Wind shear over 98L is expected to remain in the moderate range, 10 - 15 knots, through Tuesday evening, according to the SHIPS model. This may allow the storm to organize into a tropical depression, assuming it can fight off the dry air that surrounds it. Tuesday through Thursday, the SHIPS model predicts shear will increase to the high range, 20 - 25 knots, so it is unlikely 98L will become anything stronger than a weak tropical storm over the coming 5-day period. The models predict that a strong trough of low pressure will turn 98L to the northwest and then north beginning on Monday, with the result that 98L misses the Lesser Antilles Islands by at least 500 miles. NHC is giving 98L a medium (30 - 50%) chance of developing into a tropical depression by Tuesday. It does not appear that 98L will ever threaten any land areas. The GFDL and NOGAPS models develop 98L into a tropical storm; the other models do not.
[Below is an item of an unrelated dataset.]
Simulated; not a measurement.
{"formula": "YScNiIr", "space_group": "F-43m", "property": "Mössbauer parameters", "of": {"nucleus": "193Ir"}, "method": {"name": "r²SCAN", "program": "dft", "known_error": "In our tests its isomer shifts missed 7 measured ones by 0.12 mm/s on average, of a range of 2.5, but none was in an alloy."}, "notes": ["The parameters are for atoms at rest. They are calculated with harder PAW data than usual. Velocities are for the γ ray of 73 keV.", "The isomer shift is against Ir metal, from the density at the nucleus by a straight line that is fitted to the measured shifts of 7 sites. So few sites make the known error itself unsure, and five of them are complex ions, which we calculated in salts of our own choice.", "The values leave out spin–orbit coupling."], "structure": {"cell": {"a": 6.591}, "sites": [["Y", "4a", 0, 0, 0], ["Sc", "4b", 0.5, 0.5, 0.5], ["Ni", "4c", 0.25, 0.25, 0.25], ["Ir", "4d", 0.75, 0.75, 0.75]], "relaxed_in": "r²SCAN", "starting_structure": "a calculated one from the Alexandria database"}, "values": {"sites": {"Ir": {"isomer_shift_mm_per_s": 2.2, "quadrupole_splitting_mm_per_s": 0}}}, "ground_state": {"method": "r²SCAN", "program": "dft", "energy_above_hull_meV_per_atom": 72, "magnetic_order": "none"}, "notes_on_the_results": {"notes": ["By Löwdin's projections, Ir's d orbitals hold 8.16 electrons. These counts move charge from anions to cations, so they compare only between sites with like neighbours, and to about 0.03 electron."]}, "run_times": {"this_property": ["r²SCAN single point with electric field gradients, 2 runs (4 atoms, 800 eV cutoff): 48 s (18×18×18 k-mesh) and 1.9 min (24×24×24 k-mesh) on 4 vCPUs (AMD EPYC).", "r²SCAN single point (4 atoms, 14×14×14 k-mesh): 13 s on 4 vCPUs (AMD EPYC).", "Together these used 11 vCPU-minutes."]}}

Figure 1. Morning visible satellite image of Fred-ex (located at the tail end of a cold front draped over the Atlantic), and 98L.

Fred-ex
The remains of Hurricane Fred are still spinning away about 600 miles east of the Georgia-Florida border. Fred-ex's circulation has become ill-defined over the past day, and there has been no increase in heavy thunderstorm activity. High wind shear of 20 - 30 knots is affecting the storm, and there is also quite a bit of dry air interfering with development. The high wind shear and dry air will continue to affect Fred-ex over the next three days, as the storm moves west-northwest at 10 mph. Most of the models show the moisture from Fred-ex moving ashore between northern Florida and North Carolina Tuesday or Wednesday. None of the models develop Fred-ex, and I'm not expecting it to cause any flooding problems when it moves ashore.

Twenty years ago today
On September 20, 1989, Hurricane Hugo continued its steady northwest march at 15 mph towards the Southeast U.S., brushing the Bahama Islands along the way. Wind shear diminished, allowing the hurricane to intensify back to a major Category 3 hurricane with 115 mph winds. Hurricane watches and warnings had not yet been posted for the U.S. coast, but at noon on September 20, Mayor Riley of Charleston went on the air, telling residents of the city that Hugo was a killer. There was a very good chance that Hugo would be South Carolina's worst disaster this century, he said, with a storm surge up to fifteen feet high. Now, while the weather was good and the storm still far away, was the time to board up and get out.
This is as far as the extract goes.